Below are very interesting remarks by Marko Thiel and Nathan Williams about our article. Even though, strictly speaking, the "soft" argument that the moments are always polynomials far exceeds two pages (if one has to gather all the prerequisites), we gladly made a donation to the OEIS in their honor, as well as in honor of Paul Johnson.

Email Message from Marko Thiel (Sept. 1. 2015)

Dear Professor Zeilberger,

I saw your nice preprint on the moments and limiting distribution of the size of cores today.

I am happy to inform you that your second challenge has essentially already been met by Paul Johnson. In his paper, he interprets (a,b)-cores as lattice points in the b-th dilation of an (a-1)-dimensional simplex and size as a quadratic function.
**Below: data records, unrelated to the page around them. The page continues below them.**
La 5.826 1.166 -10.674
La 5.887 -5.743 -10.635
La 0.09 -2.347 -10.639
La 3.846 -2.207 -10.648
La 3.896 4.637 -10.635
Si 1.205 -6.094 -10.307
O 11.641 -0.076 -9.382
O 1.949 3.537 -9.289
O 9.942 -10.278 -9.249
O 7.832 -6.802 -9.186
O 5.773 -3.451 -9.232
O 9.85 -3.396 -9.196
O 0.011 -0.004 -9.16
O 3.888 0.004 -9.226
O 7.882 -0.001 -9.174
O 5.841 3.409 -9.183
O 4.295 -7.006 -9.107
O 1.958 -2.931 -9.114
La 9.83 -7.927 -7.669
La 7.827 -4.567 -7.655
La 3.875 -4.533 -7.738
La 11.765 -4.502 -7.654
La 5.876 -1.158 -7.69
La 9.791 -1.161 -7.68
La 7.878 2.219 -7.675
La 3.943 2.295 -7.654
La 2.025 5.74 -7.706
La 0.056 9.109 -7.669
La 1.955 -1.073 -7.622
La 5.911 5.645 -7.644
O 7.849 -2.305 -7.072
O 5.884 1.118 -7.055
O 7.909 4.463 -7.054
O 0.042 4.576 -7.064
O 11.756 -9.054 -6.954
O 9.807 -5.66 -7.021
O 5.862 -5.629 -6.992
O 3.931 -2.266 -7.001
O 9.878 1.119 -7.046
O 1.969 1.239 -7.025
O 3.898 4.524 -6.987
O 1.964 7.984 -6.924
O 9.759 -7.936 -5.26
O 5.945 -1.171 -5.314
O 9.791 -1.147 -5.256
O 7.879 2.228 -5.257
O 1.971 5.739 -5.293
O 3.925 -4.517 -5.213
O 7.831 -4.534 -5.208
O 0.001 2.268 -5.198
O 3.934 2.26 -5.185
O 11.759 2.274 -5.165
O 5.919 5.659 -5.194
O 1.949 -1.056 -5.128
La 5.854 -5.66 -4.571
La 9.798 -5.685 -4.561
La 7.859 -2.273 -4.574
La 3.947 -2.234 -4.58
La 5.901 1.077 -4.59
La 9.821 1.108 -4.577
La 7.85 4.487 -4.58
La 0.052 4.564 -4.598
La 3.888 4.566 -4.578
La 11.739 -9.033 -4.545
La 1.977 1.197 -4.5
La 1.982 7.961 -4.549
O 4.209 -0.102 -3.155
O 1.967 3.66 -3.201
O 11.51 -6.89 -3.067
O 7.828 -0.027 -3.062
O 3.918 6.779 -3.063
O 5.852 -3.353 -3.012
O 9.828 -3.428 -3.022
O 11.748 -0.081 -3.027
O 5.87 3.332 -3.035
O 9.76 3.395 -3.035
O 7.848 6.786 -2.999
O 1.966 10.264 -3.022
O 2.004 1.158 -1.82
La 3.998 2.284 -1.664
La 11.739 -4.605 -1.584
La 7.823 -4.538 -1.55
La 1.894 -1.116 -1.591
La 5.882 -1.141 -1.56
La 11.745 2.253 -1.562
La 9.743 5.644 -1.558
La 1.948 5.656 -1.573
La 9.849 -1.197 -1.521
La 7.833 2.225 -1.533
La 5.852 5.676 -1.54
La 3.894 9.133 -1.528
O 7.88 -2.285 -0.886
O 9.802 1.086 -0.894
O 3.906 4.491 -0.875
O 7.768 4.484 -0.88
O 11.762 4.512 -0.875
O 5.84 7.944 -0.891
O 1.958 7.962 -0.934
O 9.784 -5.649 -0.841
O 3.804 -2.163 -0.805
O 5.847 1.134 -0.837
O 0.026 4.375 -0.809

A periodic cell (FLa47O71Si, charge +2), relaxed in r2SCAN:

Relaxed structures from a DFT study of an O vacancy holding one H in amorphous In-Ga oxide (In:Ga = 1:1)

They can include metastable forms and reference structures, such as a clean host or a free molecule. Learned potentials proposed many of the starting structures, and made any amorphous part.

A periodic cell (Ga36HIn36O107, charge +1), relaxed in r2SCAN:
180
Lattice="13.2129 0 0 0 13.2129 0 0 0 13.2129" pbc="T T T"
In 8.033 8.466 0.123
O 11.856 11.743 0.107
O 5.823 0.238 0.181
O 8.978 12.147 0.234
Ga 0.12 5.311 0.343
O 11.918 6.403 0.364
In 4.718 2.188 0.541
O 2.778 1.026 0.61
O 11.334 1.53 0.581
O 6.353 3.649 0.58
Ga 12.675 0.081 0.704
O 0.26 3.477 0.702
O 9.878 7.636 0.66
Ga 2.9 6.398 0.935
In 0 10.243 0.914
In 3.22 9.651 0.991
O 6.64 7.256 1.147
Ga 2.409 12.466 1.113
In 10.078 5.622 1.296
Ga 6.819 0.283 1.707
O 1.376 5.769 1.693
O 8.363 1.41 1.769
O 8.745 9.674 1.846
O 0.697 12.176 1.825
Ga 8.986 11.477 1.933
O 3.623 3.343 2.044
O 3.754 11.634 2.004
In 1.793 2.4 2.057
O 0.008 1.265 2.199
O 4.319 6.245 2.151
O 1.398 9.312 2.246
In 11.91 2.887 2.256
O 8.341 5.131 2.302
Ga 10.199 8.609 2.253
In 7.384 3.307 2.407
O 4.594 9.101 2.401
O 11.698 9.63 2.399
O 5.721 1.55 2.532
O 11.484 4.857 2.599
Ga 5.551 7.607 2.604
O 7.419 12.159 2.79
O 10.295 12.334 2.966
Ga 4.263 4.661 3.166
Ga 1.105 5.258 3.436
O 9.926 7.216 3.382
O 2.489 0.899 3.49
O 0.61 3.488 3.609
In 4.636 10.774 3.648
In 9.252 0.819 3.74
O 5.995 4.419 3.653
In 0.613 0.038 3.768
O 10.767 2.204 3.803
In 8.088 6.226 4.046
In 4.418 1.064 4.095
In 0.677 8.654 4.055
In 11.269 10.782 4.144
O 0.153 6.606 4.17
O 6.321 7.28 4.223
O 8.253 2.768 4.305
O 2.794 5.07 4.266
O 6.354 9.918 4.429
In 11.366 6.088 4.458
O 13.086 11.612 4.705
O 2.748 7.809 4.825
O 9.352 10.531 4.832
O 11.959 8.888 5.035
In 7.397 11.586 4.99
O 5.166 12.539 4.988
O 9.52 5.121 5.134
Ga 10.065 3.295 5.165
O 8.257 0.131 5.435
O 13.107 1.147 5.381
O 4.765 2.626 5.401
Ga 0.113 2.969 5.42
In 6.691 3.508 5.452
O 11.903 4.205 5.451
O 3.677 10.516 5.455
Ga 6.574 8.575 5.671
Ga 2.744 6.228 5.751
O 8.379 7.892 5.889
O 1.087 9.641 6.023
Ga 2.831 9.095 6.113
O 1.994 3.119 6.156
O 7.163 5.396 6.289
Ga 9.095 9.553 6.337
O 10.078 1.895 6.441
Ga 0.757 11.413 6.357
Ga 3.763 3.549 6.638
O 4.201 5.362 6.613
Ga 4.147 11.957 6.603
H 1.892 2.297 6.684
O 11.233 6.715 6.699
Ga 11.937 8.464 6.829
O 7.455 10.297 6.809
O 2.268 12.451 6.776
O 1.376 6.166 6.947
In 11.841 0.793 7.087
O 7.213 2.368 7.115
In 9.087 6.288 7.124
O 5.561 7.901 7.099
Ga 8.708 0.712 7.181
Ga 5.8 6.072 7.334
O 12.755 2.801 7.358
In 11.899 4.787 7.542
O 10.542 9.593 7.456
O 12.795 12.076 7.564
O 4.351 0.364 7.653
O 10.146 12.704 7.694
O 3.022 8.376 7.791
O 9.842 4.5 7.871
O 4.812 10.839 7.955
Ga 2.528 0.626 8.116
Ga 5.783 1.48 8.071
O 4.439 2.949 8.206
Ga 1.413 7.45 8.227
O 13.073 8.483 8.238
O 7.148 13.205 8.166
Ga 4.645 9.067 8.536
In 8.22 3.442 8.641
Ga 10.367 11.111 8.592
In 6.807 11.165 8.74
In 0.966 2.833 8.895
O 6.39 5.233 8.909
O 9.11 1.582 9.03
O 8.455 7.096 8.966
O 0.018 4.793 9.135
O 12.269 0.92 9.323
O 8.781 10.649 9.41
O 6.254 9.196 9.557
In 0.048 12.256 9.627
O 6.447 2.265 9.698
O 1.906 0.013 9.758
Ga 10.591 1.071 9.986
In 5.056 3.868 10.036
O 11.568 10.964 10.028
O 1.313 7.285 10.072
O 1.093 10.538 10.146
O 3.389 5.128 10.242
Ga 7.627 5.955 10.268
In 8.433 8.775 10.307
In 12.903 9.033 10.344
O 3.77 9.115 10.297
In 7.653 0.613 10.384
O 8.769 4.399 10.437
Ga 13.144 5.859 10.653
O 6.461 12.195 10.683
O 11.838 7.204 10.753
O 1.355 2.887 11.028
In 3.14 7.138 11.136
In 2.833 10.865 11.142
O 9.715 13.064 11.075
O 10.761 2.349 11.289
Ga 10.29 4.147 11.425
Ga 5.545 9.11 11.367
O 6.467 4.748 11.464
In 2.396 1.043 11.601
O 12.042 4.555 11.64
O 8.069 7.06 11.645
O 3.744 12.689 11.558
Ga 2.635 4.227 11.69
O 5.176 7.314 11.657
O 3.899 2.704 11.802
O 9.992 9.183 11.774
In 10.348 11.213 11.948
O 1.226 5.526 12.049
O 7.221 9.681 11.954
O 7.94 1.851 12.072
In 12.707 2.525 12.133
Ga 5.394 12.125 12.168
O 0.378 0.626 12.344
Ga 7.654 3.618 12.362
Ga 11.28 7.84 12.475
O 12.685 9.069 12.497
O 4.667 10.397 12.492
O 9.333 4.221 13.031
O 3.686 5.196 12.985
In 9.495 0.956 13.097
In 5.718 5.867 13.09
O 2.776 7.901 13.136
O 1.969 11.01 13.12

A periodic cell (Ga36HIn36O107, charge +1), relaxed in HSE06:
180
Lattice="13.2129 0 0 0 13.2129 0 0 0 13.2129" pbc="T T T"
In 8.03 8.451 0.113
O 11.873 11.757 0.096
O 5.81 0.242 0.183
O 8.996 12.109 0.247
Ga 0.119 5.318 0.336
O 11.918 6.408 0.368
O 2.772 1.014 0.627
O 11.312 1.525 0.59
In 4.699 2.182 0.554
O 6.355 3.602 0.592
Ga 12.677 0.099 0.696
O 0.241 3.487 0.709
O 9.87 7.624 0.656
Ga 2.91 6.388 0.931
In 13.196 10.255 0.93
In 3.19 9.635 1.036
O 6.621 7.24 1.108
Ga 2.406 12.459 1.128
In 10.074 5.614 1.28
Ga 6.776 0.272 1.729
O 1.381 5.767 1.684
O 8.329 1.384 1.793
O 8.717 9.645 1.844
O 0.687 12.193 1.824
Ga 8.944 11.45 1.946
O 3.598 3.353 2.033
O 3.723 11.609 2.038
In 1.784 2.394 2.062
O 0 1.276 2.201
O 4.299 6.253 2.174
Ga 10.181 8.601 2.25
In 11.899 2.882 2.257
O 8.344 5.111 2.295
O 1.361 9.311 2.262
In 7.366 3.3 2.424
O 4.608 9.102 2.402
O 11.654 9.653 2.388
O 5.677 1.532 2.543
O 11.454 4.84 2.589
Ga 5.552 7.596 2.577
O 7.362 12.115 2.775
O 10.236 12.316 2.986
Ga 4.253 4.659 3.159
Ga 1.112 5.259 3.428
O 9.938 7.209 3.384
O 2.475 0.914 3.508
O 0.607 3.495 3.61
In 9.245 0.822 3.741
O 5.976 4.392 3.657
In 4.656 10.773 3.655
In 0.601 0.057 3.765
O 10.741 2.209 3.793
In 8.114 6.216 4.022
In 4.4 1.066 4.119
In 0.681 8.636 4.075
In 11.266 10.778 4.144
O 0.139 6.596 4.152
O 6.366 7.279 4.176
O 8.235 2.77 4.313
O 2.791 5.077 4.265
In 11.365 6.06 4.447
O 6.354 9.917 4.457
O 13.063 11.643 4.697
O 2.733 7.808 4.837
O 9.359 10.504 4.829
O 11.983 8.903 5.045
In 7.421 11.568 4.99
O 5.153 12.546 4.985
O 9.518 5.117 5.124
Ga 10.055 3.286 5.171
O 8.254 0.122 5.42
O 13.09 1.157 5.378
O 4.771 2.619 5.42
Ga 0.111 2.971 5.421
In 6.687 3.514 5.464
O 11.895 4.196 5.456
O 3.699 10.516 5.454
Ga 6.577 8.542 5.648
Ga 2.749 6.226 5.755
O 8.375 7.894 5.904
O 1.107 9.672 5.997
Ga 2.838 9.108 6.105
O 1.998 3.131 6.157
O 7.155 5.395 6.297
Ga 9.089 9.553 6.348
Ga 0.767 11.435 6.33
O 10.074 1.882 6.444
O 4.203 5.359 6.615
Ga 4.156 11.967 6.599
H 1.887 2.32 6.686
Ga 3.769 3.546 6.652
O 11.233 6.706 6.694
Ga 11.929 8.456 6.833
O 7.482 10.34 6.818
O 2.28 12.465 6.771
O 1.393 6.189 6.954
In 11.841 0.794 7.094
O 7.219 2.383 7.124
In 9.085 6.286 7.117
O 5.562 7.904 7.081
Ga 8.72 0.677 7.173
Ga 5.798 6.079 7.34
O 12.76 2.803 7.364
In 11.891 4.777 7.541
O 10.539 9.586 7.455
O 12.816 12.089 7.543
O 4.36 0.378 7.656
O 10.152 12.675 7.662
O 9.841 4.492 7.829
O 3.028 8.404 7.785
O 4.829 10.858 7.949
Ga 2.543 0.632 8.12
Ga 5.798 1.488 8.079
O 7.16 0 8.168
O 4.461 2.961 8.216
Ga 1.423 7.474 8.227
O 13.08 8.495 8.235
Ga 4.642 9.097 8.534
In 8.274 3.4 8.635
Ga 10.361 11.1 8.593
In 6.817 11.176 8.737
In 0.984 2.851 8.886
O 6.376 5.279 8.928
O 9.13 1.546 9.044
O 8.488 7.105 8.958
O 0.007 4.797 9.128
O 12.25 0.878 9.304
O 8.779 10.64 9.412
O 6.246 9.218 9.551
In 0.06 12.243 9.589
O 6.467 2.271 9.703
O 1.886 0.041 9.752
Ga 10.605 1.052 10.018
In 5.086 3.886 10.024
O 11.576 10.961 10.015
O 1.33 7.283 10.067
Ga 7.664 5.948 10.241
O 1.089 10.55 10.185
O 3.421 5.13 10.261
In 8.429 8.777 10.308
In 12.908 9.044 10.348
O 3.761 9.13 10.294
In 7.664 0.619 10.392
O 8.81 4.413 10.384
Ga 13.153 5.859 10.649
O 6.461 12.221 10.681
O 11.87 7.223 10.763
O 1.358 2.897 11.019
In 3.14 7.15 11.134
O 9.73 13.056 11.107
In 2.828 10.848 11.181
O 10.814 2.366 11.264
Ga 10.294 4.139 11.416
Ga 5.541 9.127 11.358
O 6.503 4.72 11.47
In 2.386 1.049 11.603
O 12.04 4.576 11.645
O 8.048 7.062 11.623
O 5.162 7.332 11.629
O 3.714 12.686 11.556
Ga 2.652 4.226 11.688
O 3.883 2.696 11.829
O 9.996 9.183 11.771
O 1.235 5.519 12.048
O 7.223 9.66 11.951
In 10.372 11.201 11.955
O 7.996 1.845 12.071
In 12.724 2.555 12.134
Ga 5.376 12.146 12.153
O 0.385 0.67 12.363
Ga 7.652 3.591 12.403
Ga 11.291 7.847 12.479
O 12.676 9.092 12.507
O 4.671 10.414 12.478
O 9.328 4.24 13.007
O 3.711 5.206 12.981
In 5.725 5.887 13.021
In 9.485 0.904 13.139
O 2.795 7.899 13.148
O 1.976 10.992 13.15
Al -3.686 5.879 7.248
Al 3.123 5.886 7.204
Al 0.023 7.624 7.227
Al -3.29 9.977 7.249
Al 3.481 9.962 7.204
Al 6.448 11.745 7.171
Al -0.247 11.803 7.236
Al -3.322 13.468 7.242
Al 0.084 15.781 7.217
S 2.276 11.964 8.494
Al 6.752 7.62 9.743
Al 6.457 11.757 9.731
Al 6.809 15.81 9.741
Al 0.039 7.629 9.786
Al -3.292 9.978 9.814
Al 3.484 9.978 9.755
Al -0.252 11.81 9.81
Al -3.314 13.469 9.809
Al 0.09 15.783 9.803
Al -3.679 17.611 9.805
Al 3.139 17.626 9.78
Al 3.358 13.388 9.917
S 1.082 17.592 10.864
Te -2.315 7.818 11.036
Te 1.078 9.759 10.979
S -2.318 11.729 10.957
S 4.532 11.687 10.981
Te 4.449 15.621 10.968
Te -2.313 15.651 10.98
Te 4.47 7.8 11.085
Te 1.016 13.748 11.221
Te 2.126 19.546 14.494
S 2.106 11.725 14.614
Te 2.139 15.625 14.561
Al 1.037 13.481 15.712
Al 1.102 21.675 15.717

Al in place of one Te atom (Al25S8Te15, charge +1, atomic moments summing to 0.6 μB), relaxed in r2SCAN+rVV10:
48
Lattice="0 11.7285 0 -5.6984 5.8642 8.5445 7.834 5.8642 8.4528" pbc="T T T"
Al -0.001 3.883 0.671
S 0.022 11.705 2.471
Te 0.032 7.746 2.615
Te 4.391 7.827 5.937
Te -2.323 7.773 5.972
Te 1.05 9.771 6.047
Te 1.043 13.715 5.972
Te 4.465 15.648 6.034
S 4.385 11.744 6.063
S -2.295 11.766 6.122
Te -2.305 15.644 6.063
S 1.06 5.867 6.157
Al -3.117 9.942 7.226
Al 3.434 9.967 7.223
Al 6.387 11.9 7.156
Al 3.396 13.513 7.229
Al -3.665 5.867 7.282
Al 3.1 5.879 7.254
Al 0.027 7.624 7.265
Al -0.256 11.769 7.256
Al -3.349 13.499 7.264
Al 0.068 15.825 7.274
Al 6.698 7.411 9.729
Al 6.384 11.905 9.721
Al 0.031 7.628 9.841
Al -3.096 9.939 9.797
Al 3.466 9.959 9.796
Al -0.25 11.765 9.83
Al -3.346 13.479 9.837
Al 3.418 13.507 9.803
Al 0.069 15.82 9.842
Al 6.852 15.781 9.812
Al 3.114 17.624 9.827
Al -3.663 17.619 9.854
S 4.444 11.738 10.918
S 1.075 17.595 10.941
Te 1.089 9.779 11.007
S -2.289 11.738 10.954
Te -2.32 15.636 11.033
Te 4.466 15.645 11.014
Te -2.328 7.822 11.133
Te 4.488 7.853 11.075
Te 1.093 13.706 11.098
Te 2.143 19.556 14.434
S 2.149 11.684 14.589
Te 2.134 15.618 14.801
Al 0.993 13.311 15.708
Al 1.149 21.663 15.767

Al in place of one Te atom (Al25S8Te15, charge +3), relaxed in r2SCAN+rVV10:
48
Lattice="0 11.7285 0 -5.6984 5.8642 8.5445 7.834 5.8642 8.4528" pbc="T T T"
Al -0.911 9.948 1.4
S 0.033 11.768 2.339
Te 0.026 3.921 2.478
Te 0.028 7.779 2.472
Te 4.436 7.73 5.887
Te -2.348 7.823 5.91
Te 1.048 9.777 5.856
Te 1.084 13.718 5.88
Te -2.318 15.627 5.933
S 1.056 5.854 6.036
S -2.36 11.728 6.022
S 4.438 11.75 6.003
Al 0.023 7.668 7.129
Al 3.389 9.954 7.101
Al -0.312 11.717 7.11
Al 6.482 11.713 7.128
Al -3.621 5.868 7.191
Al 2.956 6.067 7.222
Al -3.348 9.962 7.174
Al 3.258 13.258 7.211
Al -3.334 13.499 7.16
Al 0.04 15.814 7.166
Al 4.403 15.632 8.159
Al 0.036 7.671 9.716
Al 6.829 7.678 9.699
Al -3.326 9.952 9.748
Al 3.39 9.967 9.7
Al -0.306 11.702 9.689
Al 6.501 11.7 9.695
Al -3.304 13.484 9.732
Al 0.025 15.819 9.744
Al -3.595 17.62 9.764
Al 3.342 13.369 9.861
Al 3.025 17.712 9.868
S -2.31 11.721 10.844
S 4.476 11.687 10.85
Te 4.436 15.632 10.925
S 1.009 17.602 10.871
Te -2.281 7.846 11.007
Te 4.469 7.856 10.959
Te 1.058 9.793 10.958
Te 1.015 13.67 10.984
Te -2.315 15.626 10.978
Te 2.1 15.629 14.406
Te 2.042 19.572 14.418
S 2.106 11.715 14.594
Al 1.104 13.516 15.685
Al 1.324 21.669 15.743

Al in place of one Te atom (Al25S8Te15, charge -1), loosely relaxed in r2SCAN+rVV10:
48
Lattice="0 11.7285 0 -5.6984 5.8642 8.5445 7.834 5.8642 8.4528" pbc="T T T"
Al 0.024 3.873 1.086
S 0.028 11.643 2.488
Te 0.031 7.781 2.634
Te -2.349 7.775 5.91
Te 4.398 7.841 5.883
Te 1.036 13.726 5.923
S 4.388 11.742 6.023
Te 4.464 15.647 6.038
S 1.054 5.87 6.138
Te 1.057 9.784 6.073
S -2.307 11.76 6.083
Te -2.332 15.632 6.098
Al 3.11 5.918 7.216
Al 6.656 7.359 7.241
Al -0.026 7.625 7.229
Al 3.476 9.97 7.212
Al -0.29 11.788 7.233
Al 6.35 11.975 7.248
Al -3.396 13.452 7.247
Al 3.391 13.485 7.194
Al 0.069 15.821 7.248
Al -3.701 5.903 7.263
Al -3.033 9.933 7.316
Al 6.771 7.448 9.769
Al -0.006 7.628 9.801
Al 3.52 9.959 9.786
Al -0.263 11.793 9.797
Al 6.417 11.825 9.78
Al -3.384 13.437 9.831
Al 3.426 13.487 9.759
Al 0.077 15.816 9.809
Al 6.896 15.767 9.774
Al -3.697 17.67 9.847
Al 3.131 17.652 9.783
Al -3.141 9.961 9.852
Te 1.09 9.787 10.924
S 4.4 11.76 10.927
Te -2.329 15.639 10.942
Te 4.481 15.644 10.924
S 1.082 17.598 10.877
S -2.239 11.779 10.969
Te -2.288 7.805 11.145
Te 4.472 7.828 11.065
Te 1.106 13.731 11.075
Te 2.129 19.539 14.366
S 2.143 11.674 14.53
Te 2.133 15.609 15.083
Al 1.187 21.649 15.732

Al in place of one Te atom (Al25S8Te15, charge -3), relaxed in r2SCAN+rVV10:
48
Lattice="0 11.7285 0 -5.6984 5.8642 8.5445 7.834 5.8642 8.4528" pbc="T T T"
Te -0.013 7.865 2.448
S -0.027 11.73 2.427
Te 0.007 3.927 2.547
Al 4.406 3.841 5.4
Te -2.344 15.616 6.037
Te -2.325 7.793 6.142
Te 4.421 7.814 6.075
Te 1.064 9.758 6.078
S 4.462 11.686 6.069
Te 1.078 13.665 6.11
S 1.009 5.886 6.161
S -2.314 11.696 6.213
Al 6.389 15.901 6.941
Al 3.255 5.477 6.998
Al 3.698 13.766 7.048
Al 3.475 9.993 7.234
Al 6.464 11.737 7.166
Al 0.047 15.84 7.23
Al -3.787 5.789 7.279
Al 0.072 7.613 7.325
Al -3.322 9.942 7.333
Al -0.268 11.734 7.303
Al -3.374 13.484 7.262
Al 6.857 15.89 9.528
Al 3.499 13.507 9.629
Al 3.125 17.539 9.591
Al 6.854 7.632 9.742
Al 6.48 11.731 9.735
Al 3.456 9.989 9.78
Al -3.329 13.523 9.817
Al 0.059 15.844 9.795
Al -3.716 17.579 9.822
Al 0.079 7.64 9.893
Al -3.301 9.968 9.908
Al -0.261 11.726 9.87
Te 4.463 7.792 10.92
S 4.476 11.752 10.887
Te 4.511 15.646 10.934
S 1.132 17.572 10.899
S -2.307 11.771 10.973
Te 1.131 13.709 10.985
Te -2.299 15.654 11.049
Te -2.317 7.813 11.141
Te 1.123 9.785 11.101
S 2.114 11.784 14.548
Te 2.169 15.645 14.539
Te 2.108 19.562 14.549
Al 1.128 13.485 15.713

Al in place of one Te atom (Al25S8Te15, charge +2, atomic moments summing to 0.3 μB), relaxed in r2SCAN+rVV10:
48
Lattice="0 11.7285 0 -5.6984 5.8642 8.5445 7.834 5.8642 8.4528" pbc="T T T"
Al 0.02 3.868 0.471
S 0.007 11.762 2.483
Te 0.017 7.728 2.557
Te -2.301 7.755 5.961
Te 4.409 7.824 5.993
Te 1.056 9.761 6.021
Te 1.074 13.715 5.998
Te -2.292 15.64 6.041
Te 4.465 15.65 6.017
S 4.421 11.729 6.129
S -2.261 11.784 6.09
S 1.075 5.866 6.163
Al 6.458 11.806 7.12
Al -3.047 9.948 7.175
Al 3.407 9.957 7.246
Al 3.422 13.535 7.249
Al 3.1 5.848 7.274
Al -3.637 5.853 7.286
Al 0.046 7.624 7.269
Al -0.231 11.76 7.253
Al -3.305 13.504 7.257
Al 0.072 15.829 7.278
Al 6.633 7.424 9.745
Al -3.075 9.949 9.75
Al 0.019 7.636 9.847
Al 3.402 9.949 9.81
Al -0.258 11.748 9.83
Al 6.36 11.862 9.751
Al -3.324 13.488 9.824
Al 3.414 13.533 9.828
Al 0.041 15.823 9.848
Al 6.795 15.837 9.843
Al 3.073 17.591 9.847
Al -3.666 17.612 9.857
S -2.309 11.731 10.945
S 4.435 11.72 10.918
S 1.041 17.597 10.96
Te -2.359 7.837 11.122
Te 4.446 7.846 11.079
Te 1.056 9.778 11.053
Te 1.078 13.698 11.091
Te -2.343 15.639 11.064
Te 4.445 15.653 11.084
Te 2.132 19.581 14.524
S 2.157 11.691 14.618
Te 2.194 15.609 14.665
Al 1.046 13.366 15.68
Al 1.106 21.709 15.799

Al in place of one S atom (Al25S7Te16, charge +1), loosely relaxed in r2SCAN+rVV10:
48
Lattice="0 11.7285 0 -5.6984 5.8642 8.5445 7.834 5.8642 8.4528" pbc="T T T"
Te -0.041 3.96 2.427
Te -0.046 7.771 2.415
S -0.017 11.728 2.413
Al 4.518 11.693 5.037
Te 0.921 9.74 5.942
Te -2.329 7.777 6.029
Te 4.404 7.969 6.009
Te 0.901 13.71 5.952
Te 4.409 15.49 5.986
Te -2.33 15.668 6.017
S 1.065 5.868 6.157
S -2.371 11.735 6.301
Al 3.121 5.859 7.196
Al 3.218 10.259 7.179
Al 3.213 13.195 7.152
Al -3.698 5.855 7.269
Al 0.02 7.622 7.261
Al -3.265 9.874 7.347
Al -0.285 11.72 7.256
Al 0.017 15.846 7.257
Al -3.266 13.593 7.353
Al 6.438 11.719 9.502
Al 6.814 7.629 9.729
Al 3.387 9.973 9.75
Al 3.395 13.488 9.722
Al 6.811 15.834 9.728
Al 0.091 7.654 9.837
Al -0.238 11.726 9.835
Al 0.095 15.82 9.835
Al 3.171 17.594 9.763
Al -3.312 9.941 9.928
Al -3.313 13.529 9.94
Al -3.673 17.591 9.87
S 4.494 11.733 10.763
S 1.129 17.6 10.895
Te 4.461 7.852 10.963
S -2.286 11.733 10.956
Te 4.463 15.605 10.957
Te 1.091 9.783 11.09
Te 1.095 13.682 11.069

By Euler-Maclaurin theory, a generalization of Ehrhart theory, this implies that the sum of the m-th power of the size over cores is a polynomial of degree a-1+2m in b for every a.

The zero (multi-)set of this polynomial contains the zero (multi-)set of the (rational Catalan) polynomial in b that counts (a,b)-cores, so the average of the m-th power of the size of cores is a polynomial of degree 2m in b for every a. By symmetry, it is also a polynomial of degree 2m in a for every b. So Lagrange interpolation implies that it is a polynomial in both a and b. Its total degree is bounded by 4m.

For a more conceptual and uniform view of this story, see my recent preprint with Nathan Williams.

Kind Regards,

Marko Thiel

Email Message from Nathan Williams (Sept. 1, 2015)

Dear Doron

To be explicit, I would like to point out that our Theorem 1.5 is your Theorem 2, and our Theorem 1.6 is your Theorem 3. In Conjecture 8.5 we give conjectured leading coefficients (that is, in your notation, the polynomial in t for the highest power of s) for the polynomials up to the seventh moment (and one could certainly compute more, since they are given by relatively simple integrals).